Most critically, he said, “We should forbid the construction of new mosques. There is enough Islam in the West already.”
Wilders’ comment on a ban on mosque construction resonated with a Colorado lawmaker, Senator Kevin Grantham that was picked up in the Press TV account:
A Colorado state Senator is raising some eyebrows for praising a Dutch lawmaker’s anti-Islam crusade, saying in an interview that the lawmaker’s proposal to ban the construction of new mosques was worth considering in the United States.
According to the Colorado Statesman, Senator Kevin Grantham attended the Western Conservative Summit in Denver this past week, where Dutch parliamentarian Geert Wilders delivered a speech calling Islam a “dangerous, totalitarian ideology” and saying that to stop the threat of creeping Sharia law, American legislators should ban the construction of new mosques.
In an interview with the paper after the speech, Grantham said Wilders’ fear of an Islam was “warranted”, and that his anti-mosque plan was worth hearing out.
Regarding Wilders’ suggestion that Western governments ban construction of new mosques, Grantham said it was worth considering.
“You know, we’d have to hear more on that, because, as he said, mosques are not churches like we would think of churches”, Grantham said. “They think of mosques more as a foothold into a society, as a foothold into a community, more in the cultural and in the nationalistic sense.

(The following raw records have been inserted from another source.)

{"compound": "(100) tetragonal CeCo2Ge2 surface", "space_group": "I4/mmm", "system": "4.0 Å film", "method": "PBEsol+SOC", "magnetic moment [μB per atom]": 0.00}
{"compound": "tetragonal BaMnRhP2", "space_group": "I-4m2", "method": "r²SCAN", "unit-cell parameter a [Å]": 3.940, "cell length c [Å]": 12.35}
{"compound": "(110) L21 TiCo2Ge surface", "system": "6.1 Å film", "method": "r²SCAN", "remark": "doubtful", "computed band gap [eV]": 0.00}
{"compound": "(100) orthorhombic GeO2 surface", "space_group": "Pnma", "system": "9.7 Å film", "method": "EV93", "computed band gap [eV]": 2.99, "experiment": "bulk GeO2 (rutile, P42/mnm): band gap 4.68 eV"}
{"compound": "monoclinic Rb4Mg2IClBr6", "space_group": "C2/m", "method": "HSE06", "V/N [A^3/atom]": 35.7}
{"compound": "Rb3KH4", "space_group": "Pm-3m", "method": "WC", "computed widest band gap in the vicinity of the Fermi level [eV]": 2.446, "computed ε(lowest unoccupied) − ε(highest occupied) [eV]": 2.446}
{"compound": "LaNiGa", "space_group": "P63/mmc", "method": "PET-OMat-S (machine-learned potential)", "remark": "doubtful: it relaxed to a cell whose proportions differ from the given one's by over 8%", "frequency of the lowest Γ-point optical mode (negative values denote imaginary frequencies) [1/cm]": 74.96}
{"compound": "alpha-copper(II) orthovanadate", "space_group": "P-1", "system": "B incorporated on the Cu sublattice (5-fold site), 1 out of 6", "method": "HISS", "computed ε(lowest unoccupied) − ε(highest occupied) [eV]": 2.187, "net μ_spin per cell [Bohr magnetons]": 4, "maximum atom-resolved spin moment [Bohr magnetons]": 0.803}
{"compound": "(110) tetragonal SnMoO4 surface", "space_group": "I41md", "system": "4.7 Å film", "method": "PET-OMat-S (machine-learned potential)", "remark": "not the ground state", "surface energy γ [J m-2]": 0.70}
{"compound": "monoclinic MgCdZnS3", "space_group": "Cm", "system": "neutral V(Mg), 36-atom cell, from the pure elements", "method": "r²SCAN+D3(BJ)-ATM", "remark": "doubtful: it includes the strain energy of another functional's geometry", "defect formation energy [eV]": 6.39}
{"compound": "rhombohedral ordered Ge0.75Si0.25", "space_group": "R3m", "system": "neutral Si(Ge) (site 3 of 6), 72-atom cell, Ge-rich", "method": "GGA-PBEsol", "remark": "doubtful: the cell isn't fully relaxed", "defect formation energy [eV]": -0.08}
{"compound": "tetragonal Nb2FeB2", "space_group": "P4/mbm", "system": "neutral V(Fe), 30-atom cell, from the pure elements", "method": "PET-OMat-S (machine-learned potential)", "defect formation energy [eV]": 1.97}
{"compound": "sulvanite-type Cu3VSe4", "system": "neutral H(i), 32-atom cell", "method": "GGA-PBEsol", "net μ_spin per cell [Bohr magnetons]": 1.003, "maximum atom-resolved spin moment [Bohr magnetons]": 0.731}
{"compound": "RuIr8", "space_group": "I4/mmm", "system": "(110) surface, 11.5 Å film", "method": "HISS", "DOS near EF (about ±0.2 eV) [states/eV per atom]": 0.737}
{"compound": "tetragonal LaZn2Al2", "space_group": "I4/mmm", "system": "neutral V(Al), 25-atom cell", "method": "HSE06", "DOS near EF (about ±0.4 eV) [states/eV per atom]": 0.302}
{"compound": "tetragonal K2Na2SSe", "space_group": "P4mm", "system": "I(S), 1 in 4", "method": "r²SCAN", "unit-cell parameter a [Å]": 4.769, "cell length c [Å]": 7.804, "mean distance between the dopant and its 4 nearest neighbours [Å]": 3.227, "per-atom volume change ΔV/V0 [%]": 8.376}
{"compound": "Zr5Ag", "space_group": "P4/mmm", "system": "neutral Zr-on-Ag antisite, 24-atom cell, Ag-rich", "method": "r²SCAN+rVV10", "defect formation energy [eV]": 1.23}
{"compound": "tetragonal ScZrTi2P2", "space_group": "I4mm", "method": "r²SCAN", "DOS near EF (about ±0.4 eV) [states/eV per atom]": 0.699}
{"compound": "orthorhombic Ni2Si", "space_group": "Pmmn", "method": "SOGGA11", "DOS near EF (about ±0.4 eV) [states/eV per atom]": 0.471}
{"compound": "tetragonal AgGaSn2", "space_group": "P4/mmm", "method": "HISS", "incompressibility [GPa]": 59}
{"compound": "cubic Ca2PtPd", "space_group": "Fm-3m", "system": "Li(Pd), 1 in 8", "method": "r²SCAN", "DOS near EF (about ±0.4 eV) [states/eV per atom]": 0.269}
{"compound": "(110) monoclinic ordered NaCl0.8Br0.2 surface", "space_group": "C2/m", "system": "15.1 Å film", "method": "HISS", "VBM depth below vacuum [eV]": 7.80}
{"compound": "tetragonal K2MgCl2I2", "space_group": "I4/mmm", "system": "neutral V(Mg), 35-atom cell, from the pure elements", "method": "r²SCAN", "defect formation energy [eV]": 6.11}
{"compound": "AgCu4Al3", "space_group": "P3m1", "method": "GGA-PBEsol", "DOS near EF (about ±0.4 eV) [states/eV per atom]": 0.296}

DFT results

At the LDA level, half-Heusler MgPdSb in F-43m shows a volume of 19.9 Å³ per atom.
At the r2SCAN level, NbTiC in P3m1 shows a density of 6.246 g/cm³, a mean distance to the nearest neighbour of 2.153 Å, a lattice constant a of 3.083 Å, a lattice constant c of 4.934 Å and a mean distance from the Nb site to its 3 nearest neighbours of 2.187 Å.
According to PBEsol, cobalt monoboride in Pnma has a bulk modulus of 332 GPa.
At the PBEsol level, rock-salt ZrC in Fm-3m shows a density of states within about 0.4 eV of the Fermi level of 0.152 states/eV per atom, a shear modulus (Hill average) of 171.4 GPa, a Young's modulus (Hill average) of 414.2 GPa, an elastic constant C11 of 501.0 GPa, an elastic constant C12 of 104.7 GPa and an elastic constant C44 of 155.5 GPa. As measured, it has a shear modulus of 178 GPa (B1, 300 K), a Young's modulus of 400 GPa (ceramic, typical value), a C11 of 472 GPa (rock salt, single crystal), a C12 of 100 GPa (roughly, at room temperature, from phonon dispersion curves) and a C44 of 159.3 GPa (cubic, single crystal, 298 K).
At the PET-OMAD-S (machine-learned potential) level, body-centered cubic sodium (body-centred cubic before optimization) shows a volume of 36.2 Å³ per atom. In the lab, it shows a volume of 37.98 Å³/atom (78 K, diffraction).
At the PBEsol level, B3 beryllium telluride (biaxial ε$_{∥}$ = +2.4%, (110) plane) (remark: without LO-TO splitting) shows a top optical phonon of 460 cm⁻¹. Experimentally, BeTe (F-43m) has a highest zone-centre phonon of 461 cm⁻¹ (film, Raman scattering).
According to PET-OMAD-S (machine-learned potential), perovskite-type Sc$_{3}$BIn has a shear modulus (Hill average) of 47.11 GPa, a Young's modulus (Hill average) of 116.9 GPa, an elastic constant C11 of 156.8 GPa, an elastic constant C12 of 34.24 GPa, an elastic constant C44 of 39.45 GPa and a Poisson's ratio (Hill average) of 0.241.
At the PET-OMAD-S (machine-learned potential) level, magnesium germanium nitride in P3m1 shows an elastic constant C44 of 48.57 GPa, a Poisson's ratio (Hill average) of 0.294, a longitudinal speed of sound in a polycrystal of 7.176 km/s, a transverse speed of sound in a polycrystal of 3.877 km/s and an elastic Debye temperature of 562.9 K.
According to r2SCAN+rVV10, Sc2GaC2 in I4/mmm has an energy of formation of -0.55 eV per atom.
According to PW91, rock-salt lanthanum antimonide has a density of states within about 0.4 eV of the Fermi level of 0.179 states/eV per atom.
According to MACE-MPA-0 (machine-learned potential), RuNiSi4 in P4/mmm (remark: doubtful: it relaxed to a cell whose proportions differ from the given one's by over 8%) has a volume of 14.4 Å³ per atom.
At the WC level, TlSe-type thallium indium ditelluride (using the TlInSe$_{2}$ cell parameters) shows a density of states within about 0.2 eV of the Fermi level of 0.029 states/eV per atom.
At the PBEsol level, CaMo2As2 in I4/mmm shows a density of states within about 0.2 eV of the Fermi level of 0.703 states/eV per atom.
At the RPBE level, tin triphosphide in R$\bar{3}$m shows a density of states within about 0.2 eV of the Fermi level of 0.238 states/eV per atom.
At the HSE06@PBE level, AlBN$_{2}$ in Cm shows a calculated band gap of 4.23 eV.
According to rev-vdW-DF2, AlInO$_{3}$ in R3m (biaxial ε$_{∥}$ = -1%, (0001) plane) has a volume of 10.9 Å³ per atom.
According to r2SCAN, Sb$_{3}$AlP$_{4}$ in P$\bar{4}$m2 has a calculated band gap of 0.00 eV.
According to PBEsol, ordered Mg$_{0.5}$Zn$_{0.5}$Te in P$\bar{4}$m2 (biaxial ε$_{∥}$ = +0.5%, (001) plane) (remark: without LO-TO splitting) has a top optical phonon of 272 cm⁻¹.
According to rev-vdW-DF2, B2 OsHf has a Poisson's ratio (Hill average) of 0.270, a longitudinal speed of sound in a polycrystal of 4.695 km/s, a transverse speed of sound in a polycrystal of 2.635 km/s and an elastic Debye temperature of 339.3 K.
According to revPBE, cubic ReO3 in Pm-3m (at 5 GPa) has a volume of 13.3 Å³ per atom. In the lab, ReO3 (Pm-3m) at ambient pressure shows a volume of 13.02 Å³/atom (diffraction).
According to PBEsol, TiSiC2 in P-4m2 (-2.4% biaxial strain in the (110) plane, other dimensions held) has a mean distance to the nearest neighbour of 1.905 Å, a shortest distance from C to its first shell of neighbours of 1.878 Å and a longest distance from C to its first shell of neighbours of 1.986 Å.
According to mBJ, zircon-type lutetium phosphate in I4$_{1}$/amd has a calculated band gap of 8.39 eV. Experiment gives it a band gap of 8.27 eV (approximate value).
At the PBEsol level, diamond cubic silicon in Fd$\bar{3}$m (external pressure of 4 GPa) shows a Poisson's ratio (Hill average) of 0.262, a longitudinal speed of sound in a polycrystal of 8.944 km/s, a transverse speed of sound in a polycrystal of 5.080 km/s and an elastic Debye temperature of 627.2 K. Experimentally, Si (Fd-3m) at ambient pressure has a Poisson's ratio of 0.22 (polycrystal, polysilicon), a longitudinal speed of sound of 9.04 km/s and a transverse speed of sound of 5.34 km/s. Experimentally, Si (diamond, Fd-3m) at ambient pressure has a Debye temperature of 650 K.
According to PBEsol, TiAl$_{2}$ in Immm (using the Al$_{2}$Cu cell parameters) has a calculated band gap of 0.00 eV.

Our churches - we don’t feel that way, they’re places of worship, and mosques are simply not that, and we need to take that into account when approving construction of those”.
Gaffney of the CSP focused in his WCS remarks on the evidence of the Muslim Brotherhood influence campaign in America. The Colorado Statesman noted:
Former Reagan administration official Frank Gaffney — something of a pariah in right-wing circles since he began accusing anti-tax crusader Grover Norquist of helping radical Muslims infiltrate the conservative movement — riled up the crowd immediately before Wilders spoke with a preview of a 10-hour video series called “The Muslim Brotherhood in America.” The series charges that a cabal of Muslims is staging a stealthy conquest of the United States by pretending to be moderate while ascending the rungs of power.
Gaffney called on conservatives at the summit to boycott the American Conservative Union’s regional Conservative Political Action Conference — known as CPAC — set to take place in Denver on Oct. 4, the day after the first presidential debate at the University of Denver, unless the organization renounces its association with individuals Gaffney claims have ties with the Muslim Brotherhood.
Wilders received a standing ovation from many at the WCS forum. Local radio Denver radio personality attorney Craig Silverman who introduced Wilders noted ruefully that he had voted for President Obama in 2008:
“I thought Barack Hussein Obama was ideally situated to speak simple truths to the Islamic world,” Silverman said, adding that instead, the president “wouldn’t do it, he did not do it, and he will not do it.”
Saying he feared for America’s safety and for the very survival of Israel, Silverman declared that he has read few books in recent years that affected him as profoundly as Wilders’ memoir.
“Geert Wilders is a great man,” Silverman said. “He refuses to be intimidated. He is a profile in courage.”